Just Getting Started: Bears Ears I

2024-05-16

Getting together a system for camping for a month is no light chore. When packing up, every purpose must be accounted for and each item’s accessibility considered during daily routines. The SUV, a second gen Toyota 4runner, had to be divided into sections. The huge cooler, which is insulated to keep us away from civilization’s grocery stores for a week at a time, takes over the back seat. The other goods, most of the food that we would need for a month is crammed in front of it, leaving just enough room for my bag and its minimalist wardrobe. We expect to be in nature, or driving nude. A light kilt for me and DF a sundress, or two, is enough to stay legal when others are about. We have packed some warmer layers and a set of street clothes for shopping, etc.

I put two large grey bins in the back, one for the portable kitchen and one for tools, axes, camping equipment, etc. Around this, I placed two five gallon water bottles, plus two smaller gallons and four liters in our hiking bottles. I then had to utilize every square inch of space, packing the tent and sleeping gear. It works like a Chinese puzzle, shifting this to get at that. The tailgate is a work/cook bench and we did bring a portable table. We had spent weeks in advance organizing and planning this trip to be better embedded in the outback. The duration is to be open ended, but probably lasting around a month.

The first morning, packing is getting frustrating. It all just didn’t fit! Something HAD to give.

I had been studying the southeastern portion of Utah for months and still couldn’t know what to actually expect and had few solid goals in mind. You can only get so much education from books and online when the goal is to be left alone freely nude. We had yet to secure the solitude, or the magical the secrets. We had some friend’s experiences helping us. One couple told us anecdotes of how they had often found lesser canyons, just as amazing. He had explained, “I walked around a corner and there was a dinosaur in the cliff wall!” Books tell about popular places, but often, crowded places. I had no idea how many other visitors to expect in each area. I had received the advice that around Moab there would be many more and heard the term “crawling with people” for the entire month’s visit. Even Edward Abbey’s Arches National Park now requires reservations. We will have to let things unfold and adjust our schedule as each intrigue comes up.

We have to be ready for any weather. I rigged a sun/rain tarp off of the back, we have layers of clothing and bedding. I have a come-along, tow strap, air pump, and battery charger for four wheel drive/high clearance roads.

We have a library section with the computer, tech equipment, books, maps, etc. I have found the information and boundaries confusing. With Bear’s Ears as a national monument, then gutted and divided by Trump’s politics, then reinstated and in iffy legal confusion, references seemed undependable. The one certainty that I will soon discover, is that in my best imagination, I couldn’t know just how vast and rich a treat this region is.

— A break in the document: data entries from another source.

DFT results

[DFT-PBEsol] Au3Ni3Sc5Mg (Imm2): ΔE_f = -0.6 eV atom⁻¹
[vdW-DF-cx] LaLi3As2 (P-3m1) (remark: doubtful: it includes the strain energy of another functional's geometry): ΔE_f = -1.0 eV atom⁻¹
[PET-OMat-S (machine-learned potential)] Zr2C (dizirconium carbide) (P-3m1): ΔE_f = -0.6 eV atom⁻¹
[DFT-HSE06] CdAg2GeS3Se (Cm): ΔE_f = -0.4 eV atom⁻¹
[DFT-r2SCAN] MnLiPO5 (P-1): ΔE_f = -2.3 eV atom⁻¹
[PET-OMAD-S (machine-learned potential)] SnSiP2 (I-42d): ΔE_f = 0.0 eV atom⁻¹
[mBEEF] CsHAs2MoO9 (P21/c) (remark: doubtful: it includes the strain energy of another functional's geometry): ΔE_f = -1.7 eV atom⁻¹
[RPA@PBEsol] MnFe2Co (I4/mmm) (remark: doubtful: it includes the strain energy of another functional's geometry): ΔE_f = 0.1 eV atom⁻¹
Calculated properties

amorphous InGaZnO4, Zn atom (neighbours O at 2.00, 2.12, 2.14 and 2.15 Å; H at 1.72 Å; nearest metal In at 3.07 Å; 1.72 Å from the defect) at an O vacancy holding two H (charge +2; as one H on metal and a hydroxyl; the missing O was bonded to 2 Ga and 1 Zn; nearest metals Ga at 2.0 Å, Zn at 2.1 Å, Ga at 2.5 Å, Ga at 3.1 Å and In at 3.4 Å) by r2SCAN (remark: not checked against measurements; a learned potential made the glass; without the cell's charged background, about 0.2 eV higher per unit of positive charge; with the core hole its sign may differ) -> initial-state chemical shift of the Zn 1s binding energy from its mean in the defect-free film 0.30 eV, ΔE$_B$(Zn 1s, initial state) with respect to the same site in the defect-free cell 0.72 eV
Task: estimate the r2SCAN result for a complex of Ga-site Al and the F interstitial in InGaZnO4 (P2/m) (Ga and Zn ordered in rows, charge -1, atom: F with 1 Al at 1.82 Å, 2 Zn at 2.00 Å and 2 O at 2.27 Å, part of the defect).
Answer: ground-state q_Bader(F) -0.84 e

Q: What does RPBE ΔSCF on r2SCAN+rVV10 geometries give for a C atom (bonded to H and 2 C, and to Ni of the surface) of intact adsorbed thiophene on clean (010) face of orthorhombic NiSi (Pnma, shortest axis b) (coverage = 0.89/nm2) (remark: its lab check passed, but had no case like this; the thin slab distorts; the surface is metastable, as it has a lower form)?
A: The E_B(C 1s) (E_F = 0, calibrated to one experimental line) is 284.60 eV.

Q: What does B2GP-PLYP-D3(BJ)//ωB97X-D3(BJ) give for gaseous Ga(NH2)3 (name: triamidogallium)?
A: The vertical IP is 9.14 eV.

Task: estimate the PBEsol (partly with r2SCAN force constants) + T-matrix and Boltzmann transport result for In-site As in zinc-blende InP (F-43m) (1E20 defects/cc, defect charge +2, free-carrier scattering off) (remark: the same calculation in r2SCAN missed its lab check on dopants that give free carriers; the defect's scattering is probably a little low).
Answer: average phonon-defect scattering rate at 0.5 THz 0.016 ns⁻¹, average phonon-defect scattering rate at 1 THz 0.46 ns⁻¹, average phonon-defect scattering rate at 1.5 THz 13 ns⁻¹, average phonon-defect scattering rate at 2 THz 63 ns⁻¹ and average phonon-defect scattering rate at 3 THz 50 ns⁻¹

Task: estimate the RPBE ΔSCF on r2SCAN+rVV10 geometries result for an N atom (in C8H27MoN4; bonded to H, 2 C and Mo; donating 2 H bonds to O; one of 3 alike) of reacted Mo(NMe2)4 (turned into C8H27MoN4 (with H3 from the slab, on O)) on TiN(111) with a complete O monolayer at the would-be N positions and 1/3 ML of H bound to O (coverage = 1.08/nm2) (remark: not checked against measurements; an idealized termination; other products may be lower; the hole is probably overscreened in this small cell).
Answer: core-level N 1s binding-energy shift (relative to N bonded to 2 C and Mo in gaseous Mo(NMe2)4, after adding the adsorbate-free surface's work function) 0.71 eV

Q: What does HSE06 (relaxed in HSE06) give for H_i in a-In-Ga-Zn-O (In:Ga:Zn = 3:1:2) (E_F at the CBM, referenced to ½H2) (remark: a learned potential made the glass; the activation energy is too high, to judge by measurements)?
A: The SD over samples of E_f,min + E_m,LR, q = +1 is 0.16 eV.

Task: estimate the DD-PBE0 on HSE06 geometries result for the Pt interstitial in diamond cubic Si (charge +1, spin 1/2, about C2h symmetry, nucleus: Si with 4 Si at 2.32 to 2.37 Å, 3.91 Å from the atom with the most spin, mean of 4 alike) (remark: probably depends on the cell's size; the isotropic part lacks core polarization).
Answer: isotropic hyperfine interaction with the ²⁹Si nucleus -0.74 MHz and A_dip(²⁹Si) (A∥ = A_iso + 2A_dip) -2.32 MHz

Task: estimate the PBEsol result for randomly distributed substitutional Pd on Si sites in PdSi (Pnma) (6.2 defects per 100 lattice sites, i.e. 12% of the Si sublattice) (remark: a cell changed shape, which a film might not allow).
Answer: typical Si–Si nearest-neighbor distance 2.68 Å, typical nearest-neighbor distance from Si to Pd 2.40 Å and typical Pd–Pd nearest-neighbor distance 2.74 Å

Q: What does r2SCAN with HSE06 band edges + a polaron self-interaction correction give for Sn-site Si in tetragonal rutile SnO2?
A: The zero-phonon line energy E_ZPL for capture of an electron by the defect with charge +1 is 2.13 eV, the structural relaxation energy after a defect of charge +1 captures an electron is 1.00 eV, the average phonon energy ⟨ħω⟩ for electron trapping at a defect of charge +1 is 60 meV, the lower bound on the electron–phonon coupling strength (Huang–Rhys S) for electron capture at defect charge +1 is 16.6, the classical barrier height E_b for radiationless electron capture at defect charge +1 is 0.32 eV and the PL band width W(300 K) for electron capture by the +1 state is 0.64 eV.

Q: What does ωB97M-V//r2SCAN+rVV10 give for the reaction O-H* + PH2(tBu) → O-PH(tBu)* + H2 (PH2(tBu) = (tert-butyl)phosphine) on non-crystalline SiO2 with 4.1 surface OH groups per square nanometer (simulation cell cross-section 1.45 nm²) (remark: r2SCAN+rVV10 missed its lab check on barriers; one patch of a glass that a learned potential made; the slab has a lower form)?
A: The activation barrier relative to the adsorbed state is 3.02 eV and the transition-state energy relative to the separated reactants is 2.18 eV.

Q: What does RPBE at r2SCAN's lattice give for interstitial H next to interstitial H in theta-Al2O3 (C2/m) (charge 0, Cs symmetry, local vibrational mode: the 3rd highest of 5, a rattling of H2 mixed with its rotation, which is far from harmonic)?
A: The harmonic vibrational frequency is 1106 cm⁻¹.

Task: estimate the B3LYP-D4/C-PCM result for the fourth transition state in the aqueous cleavage of the Si-O bond of SiF3-OAs(OH)2 (a cluster model of arsenic-doped oxide) by HF with H3O⁺ (3 further explicit waters, etchant at 1 mol/L, its parts already together, associative path; at this point: Si-O breaks).
Answer: internuclear distance of the scissile Si–O bond to the leaving group 3.006 Å and magnitude of the imaginary frequency ν‡ 41 cm⁻¹

Task: estimate the r2SCAN-D4//ωB97X-D3(BJ) result for the gas-phase dissociation AlH2(CF3) → AlH(CF3) + H (remark: not checked against measurements).
Answer: bond dissociation energy at 0 K 3.40 eV

Task: estimate the r2SCAN+rVV10 result for the reaction Si-O + H2O → Si-OH + H-O of one molecule with one Si-O bond in amorphous SiOₓ with x = 1.5 (modelled as Si44O66) (at one 1.65 Å bond picked for a low transition state, with the attacked Si bonded to 3 O and 1 Si, and the leaving O to 2 Si at an angle of 121° to the bond, in the product) (remark: the glass is a bond-switching model).
Answer: Bader charge on the attacked Si atom 2.13 e, AIM charge on the departing oxygen atom -1.49 e, QTAIM charge of the molecule's O atom -1.48 e and partial charge (Bader) on the transferred H 0.67 e

Q: What does ωB97X-D3(BJ) give for gaseous CoBr3 (name: cobalt tribromide)?
A: The harmonic normal-mode frequency no. 1 of 6 counted from the lowest is 71 cm⁻¹, the harmonic normal-mode frequency no. 2 of 6 counted from the lowest is 71 cm⁻¹, the harmonic normal-mode frequency no. 3 of 6 counted from the lowest is 86 cm⁻¹, the harmonic normal-mode frequency no. 4 of 6 counted from the lowest is 229 cm⁻¹, the harmonic normal-mode frequency no. 5 of 6 counted from the lowest is 368 cm⁻¹ and the harmonic normal-mode frequency no. 6 of 6 counted from the lowest is 368 cm⁻¹.

Task: estimate the LDA on rescaled PBEsol geometries result for the densely packed step exposing a triangular microfacet (step B) on the (111) facet of Al3Sc (L12 structure, unreconstructed, one layer high, from the vicinal (332) surface with terraces 13.3 Å wide, lowest-energy edge termination in PBEsol at midway chemical potentials, whose least coordinated atom is Al with 7 neighbours, with 0.33 fewer Sc atoms per period than the crystal and its terraces would have) (remark: such dipoles came out smaller than the few measured ones).
Answer: step-induced dipole moment μ per edge repeat (μ > 0 lowers the work function) 0.298 D

Task: estimate the scalar-relativistic LDA result for a pair of neutral Tc and W atoms in vacuum (most stable electronic state found, E = 0 for the dissociated atoms) (remark: not checked against measurements).
Answer: interaction energy at a separation of 0.8 Å 619.7 eV, interaction energy at a separation of 0.9 Å 361.1 eV and interaction energy at a separation of 1 Å 211.3 eV

Q: What does PBEsol ΔSCF on r2SCAN+rVV10 geometries give for a Si atom (in C3H9Si; bonded to 3 C, and to Si of the surface) of the adsorbed product of the step Si-H* + SiMe3(NMe2) → Si-SiMe3* + HNMe2 on dimerized (100) surface of Si0.5Ge0.5 with (2×1) periodicity and one hydrogen atom adsorbed on each dimer atom (coverage = 0.82/nm2) (remark: its lab check passed, but had no case like this; one random arrangement of the alloy; the product may have lower forms)?
A: The Si 2p3/2 BE (vs. E_vac of the adsorbate-free surface, one-point calibration to experiment) is 104.49 eV and the ΔE_B(Si 2p3/2) relative to the substrate line is 0.41 eV.

Task: estimate the ωB97M-V//ωB97X-D3(BJ) result for gas-phase fragmentation of the ReO3⁻ anion to ReO2⁻ and atomic oxygen (remark: not checked against measurements).
Answer: 0 K dissociation energy 7.38 eV

Q: What does RPBE//r2SCAN+rVV10 give for an inhibitor layer of pyridine (bound by pyridine → C5H4N* + ½ H2) on bare Cu(111) (1.48 nm² cell) (remark: r2SCAN+rVV10 missed its lab check on layers' densities and losses; the full layer is unfavourable at 200 °C and 100 Pa)?
A: The differential adsorption reaction energy per molecule, 4 → 4.7 molecules/nm² (negative = exothermic) is 2.33 eV and the differential adsorption reaction energy per molecule, 4.7 → 5.4 molecules/nm² (negative = exothermic) is 3.58 eV.

Q: What does RPBE//r2SCAN+rVV10 give for the etch step *RuO + *Cl → RuOCl(g) (the Ru is an adatom, and takes Cl from the terrace) on Ru(0001) with 6.0 Cl/nm² on the terrace (1.01 nm^2 surface supercell) (remark: not checked against measurements; other bonds change too; the product is barely a minimum)?
A: The activation energy of the reverse reaction, measured from the adsorbed products is 0.01 eV.

Q: What does ωB97M-V//ωB97X-D3(BJ) give for the dissociation of gas-phase Fe(O2CH)⁻ into Fe and O2CH⁻ (remark: not checked against measurements)?
A: The 0 K dissociation energy is 1.27 eV.

Task: estimate the LAK on r2SCAN geometries result for an O atom (bonded to 3 Ga at 1.83 to 2.04 Å) in amorphous Ga-Zn oxide (Ga:Zn = 2:1) (defect-free, quenched sample 1) (remark: such values missed their lab check; a learned potential made the glass).
Answer: ¹⁷O C_Q 5.19 MHz

Q: What does r2SCAN ΔSCF on HSE06 geometries give for an O atom (bonded to 1 Al at 1.77 Å and 2 Hf at 2.05 to 2.57 Å; 1.6 Å from the defect's centre; 0.5 Å into the amorphous HfO2 from the interface) at an O vacancy (charge +2; 1.0 Å into the amorphous Al2O3 from the interface) in a stack of a-HfO2/a-Al2O3 stack (remark: atoms' shifts narrowly missed their lab check; one small model of the interface; includes a wider rearrangement of the stack)?
A: The O 1s binding energy shift with respect to the same atom without the defect is 0.73 eV.

Task: estimate the r2SCAN result for the C54 TiSi2(001) / 6.8 Cl atoms per nm² / C54 TiSi2(001) junction (listed from the bottom up, close-packed rows parallel, with a the shortest axis and c the longest) (remark: this method missed its lab check; an idealized interface; the parted faces rebuild; a lower structure may exist).
Answer: interface-stack work of separation, weakest plane 0.43 J m-2

Q: What does r2SCAN give for the Co interstitial in TiB2 (P6/mmm) (remark: not checked against measurements; may not be converged with the cell's size)?
A: The dissolution energy of Co, referenced to bulk Co is 7.19 eV.

Q: What does rev-vdW-DF2 give for gaseous Pd(C8H5F3NO)2 (C8H5F3NO has SMILES [O-]C(=Cc1ccccn1)C(F)(F)F) (from the crystal with space group P-1, 2 formula units per primitive cell)?
A: The dipole moment μ is 0.00 D, the mean r(Pd–O) is 1.988 Å and the mean r(Pd–N) is 2.063 Å.

Q: What does r2SCAN + Boltzmann transport give for Mo3B2 (P4/mbm) (remark: this method missed its lab check)?
A: The EMFP at 295 K, ∥ a (ρλ product / phonon-limited resistivity) is 4.31 nm, the electron mean free path in the c direction at 295 K, as the ρλ product over the electron-phonon resistivity is 3.79 nm, the current-weighted electron mean free path along the a axis at 295 K is 4.79 nm and the λ_e along c (current-weighted, T = 295 K) is 4.33 nm.

Task: estimate the r2SCAN on HSE06 geometries result for a complex of Si-site As and a Si-site vacancy in 4H-SiC (4H polytype, charge -2, spin 1/2, on the quasi-cubic site of Si and the quasi-cubic site of Si, about C1 symmetry, nucleus: C with 3 Si at 1.83 to 1.84 Å, with the most spin).
Answer: atomic spin population (Voronoi partitioning) 0.650 electrons

Task: estimate the DD-PBE0 result for a water molecule taken up intact or as two OH groups by an amorphous oxide of indium, gallium and zinc in the atomic ratio 2:1:2 (at a site beside a void where it rests at charge 0 as a whole molecule, with O bonded to Zn at 2.07 Å) (remark: a learned potential made the glass; not checked against measurements, and a related check on crystals missed; one site in one model).
Answer: reaction energy for dissociation of the molecule into two hydroxyls -0.02 eV

Task: estimate the RPBE + Boltzmann transport with electron-phonon scattering result for LiPdH (P4/mmm) (remark: the same calculation in r2SCAN missed its lab check on Hall coefficients for a constant mean free path; the phonons aren't converged).
Answer: weak-field ordinary Hall coefficient at 295 K with the magnetic field along the a axis -6.11 ×10⁻¹⁰ m³/C, initial slope dρ_H/dB of the ordinary Hall resistivity at 295 K for B ∥ c (negative if electron-like) -0.054 ×10⁻¹⁰ m³/C, ordinary ⟨R_H⟩ (295 K, B → 0, orientation average) -4.09 ×10⁻¹⁰ m³/C and phonon-limited Hall mobility at 295 K from direction-averaged transport coefficients 29 cm²/Vs

Q: What does scalar-relativistic r2SCAN give for a pair of neutral Ca and Sb atoms in vacuum (interaction energy as a fraction of the bare internuclear repulsion, lowest state identified) (remark: not checked against measurements)?
A: The screening function at r = 0.25 Å is 0.179, the screening function at r = 0.3 Å is 0.141, the screening function at r = 0.35 Å is 0.111, the screening function at r = 0.4 Å is 0.0888, the screening function at r = 0.45 Å is 0.0726 and the screening function at r = 0.5 Å is 0.0604.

DF will have herself stuffed into her seat with several comfort options. We disagreed about their importance, but it is her choice. I will be doing all of the driving of the awkward five speed, larger tires, and chirping rear auto-lockers. Still, I too sit surrounded and tucked in. Pistol, flipflops and camera under the seat, umbrella and flashlight in the door pouch, water bottle and maps about the console with the apparatus charger on the dash stuffed.  My elbow rests on binoculars and CD disks. Then, behind these seats it gets “REALLY” packed.

When it comes time, it all just won’t fit, even though I found a heavy duty cardboard box, which would have to sit above the rest and resolved to lose some of my rear visual and rely on mirrors. I consigned the luggable loo to it at DF’s insistence and some of her clothing went in there. It will have to be pulled out before anything else, at each stop. Still, cramming more space isn’t going to solve this problem.

The hard truth is that we don’t have any solid ultralight backpacking plans and might not use that equipment. We are heading into the unknown. Leaving that option behind concerns me, but there could always be a next time. It is huge up there. People tell of wandering in that area for 40 years and still haven’t seen it all. This may be only the first foray.   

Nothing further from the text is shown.